Resonon Hyperspectral — Line-Scan VNIR/SWIR Imaging in Gemmological Research
Resonon Hyperspectral — Line-Scan VNIR/SWIR Imaging in Gemmological Research
American-built hyperspectral cameras applied to gemstone identification, treatment detection, and origin work
Resonon Inc. is a Bozeman, Montana-based manufacturer of line-scan hyperspectral imaging cameras whose instruments have been adopted in advanced gemmological laboratory and research applications, particularly for non-destructive identification, treatment detection, and origin determination work that depends on the spatial mapping of subtle absorption features. The Resonon name appears in research literature on coloured stones from approximately the early 2010s onward, alongside hyperspectral instruments from competing manufacturers including Specim and Norsk Elektro Optikk.
What hyperspectral imaging captures
A hyperspectral imager simultaneously captures spatial information (where in the sample) and spectral information (what wavelengths of light are absorbed at each location). The result is a three-dimensional data cube — two spatial axes plus one spectral axis — in which each pixel contains a complete spectrum across the instrument's spectral range. Resonon's commercial product line includes VNIR instruments operating across the visible and near-infrared (approximately 400 to 1000 nanometres) and SWIR instruments operating in the short-wave infrared (approximately 900 to 2500 nanometres). The two ranges together cover the principal absorption regions for trace-element-induced colour, hydroxide and water-related features, and many treatment indicators.
Line-scan architecture
Resonon's instruments are built on a line-scan (push-broom) architecture, in which the sample or the camera moves perpendicular to a slit while the spectrograph captures one line of pixels at all wavelengths simultaneously. Building up a complete spatial image requires sweeping the slit across the sample, and the instrument is therefore typically mounted on a translation stage or scanning platform. The line-scan approach is well suited to laboratory work on cut gemstones, where the sample can be precisely positioned and translated, and provides high spectral resolution across hundreds of contiguous bands.
Applications in gemmology
Hyperspectral imaging has been applied to coloured-stone work in research-grade laboratories for several purposes: identifying species and varieties through their characteristic absorption signatures; detecting treatment indicators such as the broad bands associated with beryllium-diffused corundum; mapping the spatial distribution of zoning, colour-causing trace elements, and fluid inclusions; and supporting origin determination by quantitative analysis of trace-element absorption features. The instruments are not part of standard commercial laboratory practice — they are too expensive and require too much expertise — but they have become important in the research divisions of the larger laboratories and in academic gemmological research.
Trade context
For dealers and collectors, Resonon and similar hyperspectral instruments do not appear directly in commerce.
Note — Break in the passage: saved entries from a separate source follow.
Relaxed structures from a DFT study of the coincidence interface of Ir(111) with TiN(001)

They can include metastable forms and reference structures, such as a clean host or a free molecule. Learned potentials proposed many of the starting structures, and made any amorphous part.

A slab (Ir59N44Ti44), relaxed in r2SCAN with the first 22 atoms held:
147
Lattice="-2.7187 9.4178 0 -10.8748 0 0 0 0 28.2194" pbc="T T F"
N 0 0 22.219
Ti -2.101 0.428 22.219
N -4.202 0.856 22.219
Ti -6.302 1.284 22.219
N -8.403 1.712 22.219
Ti -10.504 2.14 22.219
N -1.73 2.569 22.219
Ti -3.831 2.997 22.219
N -5.932 3.425 22.219
Ti -8.033 3.853 22.219
N -10.133 4.281 22.219
Ti -1.359 4.709 22.219
N -3.46 5.137 22.219
Ti -5.561 5.565 22.219
N -7.662 5.993 22.219
Ti -9.763 6.421 22.219
N -11.863 6.849 22.219
Ti -3.089 7.277 22.219
N -5.19 7.706 22.219
Ti -7.291 8.134 22.219
N -9.392 8.562 22.219
Ti -11.493 8.99 22.219
Ir -8.857 1.087 7.438
Ir -0.715 1.085 7.417
Ir -10.226 3.435 7.417
Ir -2.069 3.435 7.439
Ir -11.585 5.793 7.393
Ir -12.948 8.145 7.394
Ir -10.206 8.143 7.447
Ir -6.121 1.082 7.468
Ir -3.435 1.087 7.506
Ir -7.472 3.437 7.45
Ir -4.788 3.445 7.509
Ir -8.834 5.789 7.454
Ir -6.135 5.801 7.498
Ir -3.423 5.792 7.469
Ir -4.793 8.147 7.498
Ir -7.483 8.153 7.488
Ir -10.23 0.28 9.581
Ir -7.493 0.312 9.625
Ir -11.58 2.64 9.594
Ir -8.857 2.665 9.586
Ir -10.224 5.025 9.569
Ir -7.495 5.017 9.645
Ir -2.047 5.013 9.598
Ir -11.591 7.368 9.571
Ir -8.85 7.376 9.65
Ir -3.409 7.369 9.627
Ir -4.778 0.305 9.681
Ir -2.05 0.312 9.653
Ir -6.139 2.655 9.666
Ir -3.412 2.665 9.663
Ir -4.768 5.015 9.687
Ir -6.13 7.37 9.69
Ir -10.209 1.862 11.697
Ir -11.537 4.203 11.744
Ir -10.223 6.584 11.716
Ir -11.571 8.936 11.706
Ir -8.881 4.241 11.761
Ir -2.018 6.571 11.828
Ir -7.506 1.911 11.856
Ir -4.797 1.895 11.877
Ir -2.057 1.89 11.873
Ir -6.176 4.246 11.869
Ir -3.375 4.253 11.853
Ir -7.474 6.604 11.898
Ir -4.747 6.587 11.868
Ir -6.127 8.946 11.883
Ir -3.396 8.931 11.857
Ir -8.833 8.972 11.878
Ir -1.945 0.433 14.049
Ir -3.613 2.901 14.044
Ir -7.882 3.572 14.033
Ir -1.531 4.995 14.026
Ir -3.097 7.438 14.045
Ir -6.302 1.113 14.051
Ir -10.385 2.08 14.126
Ir -5.845 5.619 14.051
Ir -9.819 6.484 14.125
Ir -7.47 8.098 14.058
Ir -11.469 9.001 14.154
Ti -10.133 4.279 15.84
Ti -10.843 0.021 15.922
Ti -4.184 0.839 15.902
Ti -8.405 1.688 15.917
Ti -1.682 2.567 15.878
Ti -5.898 3.413 15.883
Ti -3.491 5.139 15.87
Ti -7.709 5.994 15.903
Ti -11.861 6.88 15.911
Ti -5.201 7.71 15.893
Ti -9.421 8.545 15.934
N -3.817 2.994 16.036
N -8.04 3.841 16.043
N -12.228 4.721 16.032
N -5.569 5.557 16.042
N -2.086 0.426 16.058
N -6.29 1.267 16.067
N -3.101 7.295 16.061
N -7.301 8.131 16.066
N -10.495 2.154 16.163
N -9.773 6.414 16.159
N -11.491 8.993 16.196
N -4.195 0.856 18.028
N -1.73 2.572 18.03
N -5.927 3.424 18.02
N -10.134 4.281 18.032
N -3.462 5.135 18.015
N -7.662 5.989 18.038
N -5.193 7.703 18.026
Ti -2.097 0.434 18.094
Ti -6.289 1.288 18.104
N -8.393 1.718 18.06
Ti -10.501 2.157 18.121
Ti -3.819 3.002 18.075
Ti -8.029 3.849 18.086
Ti -1.365 4.713 18.076
Ti -5.568 5.557 18.079
Ti -9.773 6.404 18.122
N -11.874 6.843 18.054
Ti -3.099 7.273 18.097
Ti -7.289 8.126 18.102
N -9.386 8.563 18.064
Ti -11.495 8.99 18.147
N -2.725 9.417 18.06
N -2.102 0.429 20.209
Ti -4.198 0.858 20.169
N -6.299 1.286 20.212
Ti -8.397 1.723 20.184
N -10.505 2.142 20.226
Ti -1.734 2.574 20.176
N -3.83 2.998 20.202
Ti -5.926 3.424 20.168
N -8.031 3.855 20.208
Ti -10.134 4.28 20.181
N -1.361 4.706 20.205
Ti -3.464 5.137 20.169
N -5.56 5.564 20.204
Ti -7.656 5.988 20.176
N -9.762 6.42 20.226
Ti -11.87 6.837 20.182
N -3.093 7.275 20.209
Ti -5.192 7.704 20.169
N -7.289 8.133 20.212
Ti -9.384 8.565 20.183
N -11.493 8.989 20.236
Ti -2.726 9.415 20.183

A slab (Ir59N44Ti44), relaxed in r2SCAN with the first 22 atoms held:
147
Lattice="-2.7187 9.4178 0 -10.8748 0 0 0 0 28.2194" pbc="T T F"
N 0 0 22.219
Ti -2.101 0.428 22.219
N -4.202 0.856 22.219
Ti -6.302 1.284 22.219
N -8.403 1.712 22.219
Ti -10.504 2.14 22.219
N -1.73 2.569 22.219
Ti -3.831 2.997 22.219
N -5.932 3.425 22.219
Ti -8.033 3.853 22.219
N -10.133 4.281 22.219
Ti -1.359 4.709 22.219
N -3.46 5.137 22.219
Ti -5.561 5.565 22.219
N -7.662 5.993 22.219
Ti -9.763 6.421 22.219
N -11.863 6.849 22.219
Ti -3.089 7.277 22.219
N -5.19 7.706 22.219
Ti -7.291 8.134 22.219
N -9.392 8.562 22.219
Ti -11.493 8.99 22.219
Ir -8.492 0.893 7.417
Ir -5.737 0.894 7.45
Ir -0.335 0.893 7.44
Ir -9.85 3.25 7.394
Ir -11.213 5.603 7.395
Ir -8.472 5.6 7.446
Ir -12.574 7.961 7.417
Ir -9.841 7.962 7.439
Ir -3.053 0.902 7.51
Ir -7.099 3.246 7.454
Ir -1.688 3.249 7.47
Ir -4.399 3.259 7.498
Ir -5.748 5.611 7.487
Ir -3.058 5.604 7.5
Ir -7.104 7.957 7.468
Ir -4.418 7.962 7.507
Ir -9.846 0.097 9.595
Ir -7.122 0.123 9.586
Ir -11.187 2.47 9.599
Ir -8.489 2.482 9.57
Ir -5.76 2.473 9.645
Ir -9.856 4.826 9.571
Ir -7.115 4.833 9.649
Ir -1.675 4.827 9.629
Ir -11.214 7.155 9.581
Ir -8.477 7.186 9.623
Ir -4.405 0.111 9.665
Ir -1.677 0.122 9.665
Ir -3.033 2.472 9.689
Ir -4.395 4.827 9.691
Ir -5.762 7.18 9.681
Ir -3.034 7.186 9.655
Ir -9.803 1.659 11.743
Ir -8.489 4.041 11.716
Ir -9.836 6.392 11.706
Ir -11.193 8.736 11.697
Ir -7.147 1.698 11.762
Ir -11.158 4.026 11.829
Ir -4.442 1.701 11.867
Ir -1.641 1.709 11.856
Ir -3.013 4.042 11.87
Ir -5.74 4.059 11.895
Ir -12.535 6.386 11.859
Ir -7.098 6.427 11.876
Ir -4.394 6.401 11.884
Ir -8.491 8.785 11.856
Ir -5.783 8.768 11.877
Ir -3.041 8.762 11.876
Ir -1.88 0.346 14.044
Ir -6.152 1.014 14.033
Ir -10.679 2.438 14.025
Ir -12.243 4.882 14.046
Ir -4.112 3.064 14.052
Ir -8.09 3.925 14.125
Ir -5.74 5.544 14.058
Ir -2.934 7.296 14.05
Ir -7.291 7.975 14.051
Ir -11.373 8.936 14.127
Ir -9.739 6.44 14.155
Ti -8.403 1.716 15.84
Ti -10.826 0.005 15.88
Ti -4.169 0.85 15.884
Ti -1.762 2.577 15.87
Ti -5.978 3.433 15.903
Ti -10.131 4.318 15.911
Ti -3.471 5.148 15.894
Ti -7.692 5.982 15.934
Ti -11.832 6.876 15.923
Ti -5.173 7.695 15.902
Ti -9.393 8.543 15.918
N -2.087 0.432 16.036
N -6.309 1.278 16.044
N -10.498 2.157 16.032
N -3.839 2.995 16.043
N -1.372 4.732 16.061
N -5.571 5.568 16.066
N -3.075 7.282 16.058
N -7.278 8.122 16.068
N -8.043 3.85 16.158
N -9.762 6.43 16.196
N -11.484 9.009 16.164
N -10.875 0.007 18.031
N -4.197 0.86 18.02
N -8.404 1.717 18.032
N -1.733 2.57 18.015
N -5.932 3.425 18.038
N -3.463 5.139 18.026
N -5.184 7.71 18.028
Ti -2.089 0.438 18.075
Ti -6.299 1.284 18.086
Ti -10.51 2.148 18.076
Ti -3.838 2.992 18.08
Ti -8.043 3.84 18.122
N -10.144 4.279 18.054
Ti -1.37 4.708 18.097
Ti -5.559 5.562 18.102
N -7.656 5.999 18.064
Ti -9.765 6.425 18.148
N -11.87 6.852 18.06
Ti -3.086 7.288 18.095
Ti -7.278 8.142 18.104
N -9.381 8.572 18.06
Ti -11.489 9.01 18.122
Ti -0.004 0.007 20.176
N -2.1 0.431 20.202
Ti -4.196 0.858 20.168
N -6.301 1.288 20.208
Ti -8.404 1.714 20.181
N -10.506 2.14 20.205
Ti -1.735 2.57 20.169
N -3.83 2.997 20.204
Ti -5.926 3.422 20.176
N -8.032 3.853 20.225
Ti -10.14 4.271 20.182
N -1.363 4.708 20.21
Ti -3.462 5.137 20.169
N -5.559 5.566 20.212
Ti -7.654 5.998 20.183
N -9.763 6.423 20.236
Ti -11.871 6.848 20.183
N -3.09 7.28 20.209
Ti -5.187 7.709 20.169
N -7.288 8.138 20.212
Ti -9.386 8.574 20.184
N -11.494 8.993 20.226

A slab (Ir64N44Ti44), relaxed in r2SCAN with the first 22 atoms held:
152
Lattice="-2.7187 9.4178 0 -10.8748 0 0 0 0 28.2194" pbc="T T F"
N 0 0 22.219
Ti -2.101 0.428 22.219
N -4.202 0.856 22.219
Ti -6.302 1.284 22.219
N -8.403 1.712 22.219
Ti -10.504 2.14 22.219
N -1.73 2.569 22.219
Ti -3.831 2.997 22.219
N -5.932 3.425 22.219
Ti -8.033 3.853 22.219
N -10.133 4.281 22.219
Ti -1.359 4.709 22.219
N -3.46 5.137 22.219
Ti -5.561 5.565 22.219
N -7.662 5.993 22.219
Ti -9.763 6.421 22.219
N -11.863 6.849 22.219
Ti -3.089 7.277 22.219
N -5.19 7.706 22.219
Ti -7.291 8.134 22.219
N -9.392 8.562 22.219
Ti -11.493 8.99 22.219
Ir -9.562 1.608 6.907
Ir -6.869 1.598 6.896
Ir -4.157 1.589 6.87
Ir -1.41 1.586 6.877
Ir -5.51 3.949 6.868
Ir -2.781 3.936 6.87
Ir -10.914 3.961 6.908
Ir -8.221 3.955 6.9
Ir -12.276 6.308 6.894
Ir -9.575 6.317 6.913
Ir -6.87 6.306 6.877
Ir -4.149 6.29 6.866
Ir -5.513 8.646 6.866
Ir -10.929 8.669 6.915
Ir -8.23 8.662 6.888
Ir -2.762 8.656 6.886
Ir -10.913 0.813 9.042
Ir -2.781 0.81 9.007
Ir -4.154 3.165 9.026
Ir -1.405 3.171 9.017
Ir -5.524 5.519 9.039
Ir -2.768 5.522 9.004
Ir -6.889 7.876 9.048
Ir -4.136 7.872 9.002
Ir -8.209 0.82 9.124
Ir -5.528 0.814 9.06
Ir -9.556 3.176 9.116
Ir -6.878 3.169 9.073
Ir -10.912 5.532 9.109
Ir -8.231 5.522 9.09
Ir -12.271 7.877 9.081
Ir -9.586 7.882 9.117
Ir -1.423 0.019 11.185
Ir -4.142 0.055 11.195
Ir -10.942 2.384 11.224
Ir -5.5 2.398 11.242
Ir -2.774 2.38 11.179
Ir -4.136 4.745 11.18
Ir -1.427 4.736 11.21
Ir -5.504 7.108 11.184
Ir -2.788 7.083 11.198
Ir -9.585 0.028 11.271
Ir -6.855 0.027 11.348
Ir -6.86 4.735 11.272
Ir -8.221 7.086 11.296
Ir -8.191 2.383 11.375
Ir -9.554 4.742 11.375
Ir -10.934 7.102 11.362
Ir -4.116 1.581 13.401
Ir -1.412 1.593 13.414
Ir -11.001 3.914 13.445
Ir -2.773 3.944 13.405
Ir -5.456 3.952 13.432
Ir -12.381 6.277 13.437
Ir -4.166 6.296 13.402
Ir -5.536 8.641 13.398
Ir -2.847 8.651 13.42
Ir -9.628 1.562 13.47
Ir -6.831 6.311 13.454
Ir -8.205 8.655 13.488
Ir -6.807 1.562 13.755
Ir -8.234 3.917 13.79
Ir -9.622 6.294 13.791
Ir -11.026 8.655 13.763
Ti -1.755 2.686 15.745
Ti -3.459 5.135 15.705
Ti -5.158 7.585 15.73
Ti -0.088 0.14 15.787
Ti -4.107 0.705 15.773
Ti -8.455 1.742 15.823
Ti -5.867 3.369 15.84
Ti -10.171 4.289 15.844
Ti -7.622 5.984 15.85
Ti -11.923 6.89 15.842
Ti -9.35 8.548 15.826
N -6.323 1.299 15.928
N -11.468 8.975 15.927
N -8.042 3.862 15.951
N -9.74 6.416 15.951
N -2.097 0.421 16.114
N -10.543 2.199 16.125
N -3.829 3.001 16.127
N -1.375 4.743 16.144
N -5.537 5.531 16.144
N -3.085 7.264 16.13
N -7.245 8.079 16.122
N -10.873 0.012 18.03
N -4.2 0.842 18.029
Ti -6.302 1.277 18.046
N -8.404 1.712 18.005
N -5.93 3.407 18.035
N -10.133 4.296 18.038
N -7.657 5.978 18.039
N -11.862 6.866 18.035
N -9.388 8.562 18.006
Ti -11.491 8.993 18.043
Ti -2.1 0.427 18.069
Ti -10.519 2.156 18.073
N -1.737 2.579 18.061
Ti -3.817 2.976 18.054
Ti -8.034 3.849 18.065
Ti -1.38 4.734 18.075
N -3.459 5.135 18.076
Ti -5.538 5.54 18.072
Ti -9.758 6.422 18.063
Ti -3.101 7.297 18.054
N -5.181 7.693 18.063
Ti -7.274 8.118 18.072
Ti -10.872 0.003 20.171
N -2.1 0.427 20.227
Ti -4.203 0.852 20.171
N -6.302 1.278 20.193
Ti -8.401 1.71 20.155
N -10.505 2.144 20.229
Ti -1.734 2.568 20.184
N -3.831 2.994 20.23
Ti -5.935 3.411 20.167
N -8.032 3.849 20.196
Ti -10.128 4.288 20.167
N -1.359 4.712 20.235
Ti -3.46 5.136 20.189
N -5.56 5.561 20.235
Ti -7.665 5.985 20.166
N -9.762 6.425 20.196
Ti -11.858 6.862 20.167
N -3.088 7.279 20.23
Ti -5.186 7.706 20.184
N -7.289 8.13 20.229
Ti -9.393 8.563 20.154
N -11.492 8.995 20.192

A periodic cell (Ir96N44Ti44), relaxed in r2SCAN with the first 38 atoms held:
184
Lattice="-2.7187 9.4178 0 -10.8748 0 0 0.2571 1.3973 22.3014" pbc="T T T"
Ir -8.211 0.795 1.033
Ir -4.145 3.192 1.004
Ir -2.723 0.815 1.053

Their relevance is indirect: research conducted with these instruments informs the criteria that commercial laboratories use for routine identification and treatment-detection work. As hyperspectral methods mature and as the spectral signatures of different treatments become better characterised, the resulting body of knowledge enters laboratory practice through written guidance, training, and the calibration of standard commercial instruments such as ultraviolet-visible-near-infrared spectrometers and Fourier-transform infrared instruments.